* _TASK GOAL_: Go to the line containing "O -1.279 3.539 12.75" in the records below and retype from there through the final line, exactly.

Collected data:
━━━━━━━━━━━━━━━━━━━━━━━━━━━━━━

Relaxed structures: Mg2Zn4Se4STe

In Mg2Zn4Se4STe, every Mg atom was replaced by Be or Cd. Each began in the structure of Mg2Zn4Se4STe, and the atoms and the lattice relaxed within its symmetry.

Be2Zn4Se4STe (P1), relaxed in PBEsol:
12
Lattice="6.6932 -0.0135 0.0026 -3.3583 5.8132 -0.0077 0.0024 -0.007 6.4097" pbc="T T T"
Te 0.014 3.871 2.245
Se 3.316 5.772 2.222
Se 3.323 1.958 2.443
Zn 2.139 0.051 3.255
Zn 5.564 1.812 3.254
Zn 2.306 3.921 3.368
Se -0.977 1.899 5.672
S 2.185 3.993 5.685
Se -1.207 5.694 5.668
Be 0.097 3.869 6.241
Zn 3.313 1.986 6.407
Be 3.291 5.714 6.386

Cd2Zn4Se4STe (P1), relaxed in PBEsol:
12
Lattice="7.1151 0.0079 -0.0032 -3.5507 6.1448 0.008 -0.003 0.0068 6.7112" pbc="T T T"
Cd 3.535 6.087 0.029
Se 3.545 2.077 2.463
Te 0.024 4.101 2.629
Se 3.551 6.133 2.659
Zn 2.328 0.148 3.366
Zn 5.823 1.956 3.366
Zn 2.515 4.061 3.48
Se 2.41 0.159 5.808
Se 5.779 2.029 5.808
S 2.486 3.998 5.807
Cd 0.08 4.101 6.558
Zn 3.519 2.132 6.706

Cd2Zn4Se4STe (P1), held on the lattice of Mg2Zn4Se4STe, relaxed in r2SCAN:
12
Lattice="7.1122 0.0088 -0.0022 -3.5485 6.137 0.0063 -0.002 0.0056 6.6706" pbc="T T T"
Cd 3.533 6.08 0.031
Se 3.547 2.074 2.449
Te 0.026 4.095 2.614
Se 3.553 6.127 2.654
Zn 2.329 0.149 3.344
Zn 5.821 1.955 3.344
Zn 2.517 4.055 3.452
Se 2.408 0.166 5.775
Se 5.77 2.023 5.776
S 2.491 3.987 5.77
Cd 0.08 4.095 6.503
Zn 3.519 2.127 6.669

Cd2Zn4Se4STe (P1), held on the lattice of Mg2Zn4Se4STe, relaxed in PBEsol:
12
Lattice="7.0801 0.0094 -0.0024 -3.5319 6.1094 0.0072 -0.0022 0.0065 6.6293" pbc="T T T"
Cd 3.519 6.053 0.026
Se 3.53 2.066 2.437
Te 0.025 4.077 2.6
Se 3.536 6.099 2.633
Zn 2.317 0.147 3.32
Zn 5.796 1.946 3.32
Zn 2.504 4.039 3.432
Se 2.398 0.161 5.742
Se 5.749 2.018 5.743
S 2.476 3.975 5.74
Cd 0.082 4.077 6.468
Zn 3.502 2.121 6.627

Relaxed structures: CaWO4

Films of CaWO4 with (101) faces were cut to different thicknesses. Each has the bulk's composition, and bare surfaces. The in-plane lattice was held at the bulk's, and all atoms relaxed.

The (101) surface of CaWO4 (I41/a), 4.7 Å film, relaxed in r2SCAN (VASP):
12
Lattice="5.2583 0 0 -2.6291 6.259 0 0 0 16.5594" pbc="T T F"
O 2.447 1.954 6.148
O 0.817 5.427 6.118
Ca 2.541 4.071 6.889
W 2.575 0.417 7.045
O -1.727 6.102 7.467
O -0.754 3.359 7.959
O 3.383 0.673 8.6
O 1.727 4.189 9.093
W 0.054 3.615 9.515
Ca -2.541 6.22 9.67
O 0.182 2.078 10.411
O -0.817 4.864 10.441

The (101) surface of CaWO4 (I41/a), 9.5 Å film, relaxed in r2SCAN (VASP):
24
Lattice="5.2583 0 0 -2.6291 6.259 0 0 0 21.3054" pbc="T T F"
O 1.087 6.15 6.365
O 1.973 2.154 6.82
Ca 2.572 4.358 6.771
O -0.739 3.034 7.27
W 2.666 0.691 7.563
O -1.359 5.846 7.886
O 1.255 4.535 8.625
W -0.011 3.271 8.872
O 3.519 1.063 9.125
O 0.833 1.858 9.614
O -1.314 3.854 9.965
Ca 2.628 5.911 10.096
Ca 2.631 2.153 11.21
O 1.314 4.21 11.341
O -0.833 6.206 11.691
O 4.368 0.742 12.18
W 0.011 4.793 12.433
O -1.255 3.529 12.68
O 1.359 2.218 13.42
W -0.037 1.114 13.742
O 0.739 5.03 14.035
Ca 2.686 3.706 14.535
O -1.973 5.91 14.486
O 4.171 1.914 14.94

The (101) surface of CaWO4 (I41/a), 14.2 Å film, relaxed in r2SCAN (VASP):
36
Lattice="5.2583 0 0 -2.6291 6.259 0 0 0 26.0513" pbc="T T F"
O 1.087 6.139 6.336
Ca 2.565 4.349 6.744
O 1.979 2.143 6.774
O -0.741 3.037 7.268
W 2.664 0.684 7.531
O -1.362 5.839 7.859
O 1.249 4.534 8.601
W -0.018 3.275 8.87
O 3.516 1.065 9.089
O 0.841 1.859 9.584
O -1.33 3.845 9.968
Ca 2.629 5.904 10.041
Ca 2.627 2.184 11.207
O 1.239 4.207 11.297
O -0.822 6.197 11.693
O 4.433 0.726 12.04
W -0.011 4.775 12.45
O -1.279 3.539 12.75
O 1.279 2.298 13.301
W 0.011 1.063 13.602
O 0.825 5.111 14.011
O -1.807 5.899 14.358
O 4.019 1.63 14.754
Ca 2.632 3.653 14.844
Ca 0.001 6.192 16.01
O 1.33 1.992 16.083
O -0.841 3.979 16.468
O 1.742 4.773 16.962
W 0.018 2.562 17.181
O 4.009 1.304 17.45
O -1.267 6.257 18.193
W 2.594 5.153 18.521
O 0.741 2.801 18.784
Ca 2.693 1.488 19.307
O 3.279 3.694 19.277
O 1.542 5.957 19.715

Relaxed structures: Ga5BP6

In Ga5BP6, every Ga atom was replaced by Al or In. Each began in the structure of Ga5BP6, and the atoms and the lattice relaxed within its symmetry.

Al5BP6 (Cm), held on the lattice of Ga5BP6, relaxed in PBEsol:
{"group": "Cm", "cell": {"a": 6.462, "b": 11.215, "c": 6.463, "beta": 109.33}, "sites": [["Al", "2a", 0.4964, 0, 0.5028], ["Al", "4b", 0.0023, 0.3317, 0.9995], ["Al", "4b", 0.4985, 0.342, 0.4999], ["B", "2a", 0.0024, 0, 0.9974], ["P", "2a", 0.1112, 0, 0.3282], ["P", "2a", 0.1686, 0.5, 0.8913], ["P", "4b", 0.1134, 0.1452, 0.8851], ["P", "4b", 0.1216, 0.3302, 0.3806]]}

━━━━━━━━━━━━━━━━━━━━━━━━━━━━━━

* _COMPLETED TASK_:
O -1.279 3.539 12.75
O 1.279 2.298 13.301
W 0.011 1.063 13.602
O 0.825 5.111 14.011
O -1.807 5.899 14.358
O 4.019 1.63 14.754
Ca 2.632 3.653 14.844
Ca 0.001 6.192 16.01
O 1.33 1.992 16.083
O -0.841 3.979 16.468
O 1.742 4.773 16.962
W 0.018 2.562 17.181
O 4.009 1.304 17.45
O -1.267 6.257 18.193
W 2.594 5.153 18.521
O 0.741 2.801 18.784
Ca 2.693 1.488 19.307
O 3.279 3.694 19.277
O 1.542 5.957 19.715

Relaxed structures: Ga5BP6

In Ga5BP6, every Ga atom was replaced by Al or In. Each began in the structure of Ga5BP6, and the atoms and the lattice relaxed within its symmetry.

Al5BP6 (Cm), held on the lattice of Ga5BP6, relaxed in PBEsol:
{"group": "Cm", "cell": {"a": 6.462, "b": 11.215, "c": 6.463, "beta": 109.33}, "sites": [["Al", "2a", 0.4964, 0, 0.5028], ["Al", "4b", 0.0023, 0.3317, 0.9995], ["Al", "4b", 0.4985, 0.342, 0.4999], ["B", "2a", 0.0024, 0, 0.9974], ["P", "2a", 0.1112, 0, 0.3282], ["P", "2a", 0.1686, 0.5, 0.8913], ["P", "4b", 0.1134, 0.1452, 0.8851], ["P", "4b", 0.1216, 0.3302, 0.3806]]}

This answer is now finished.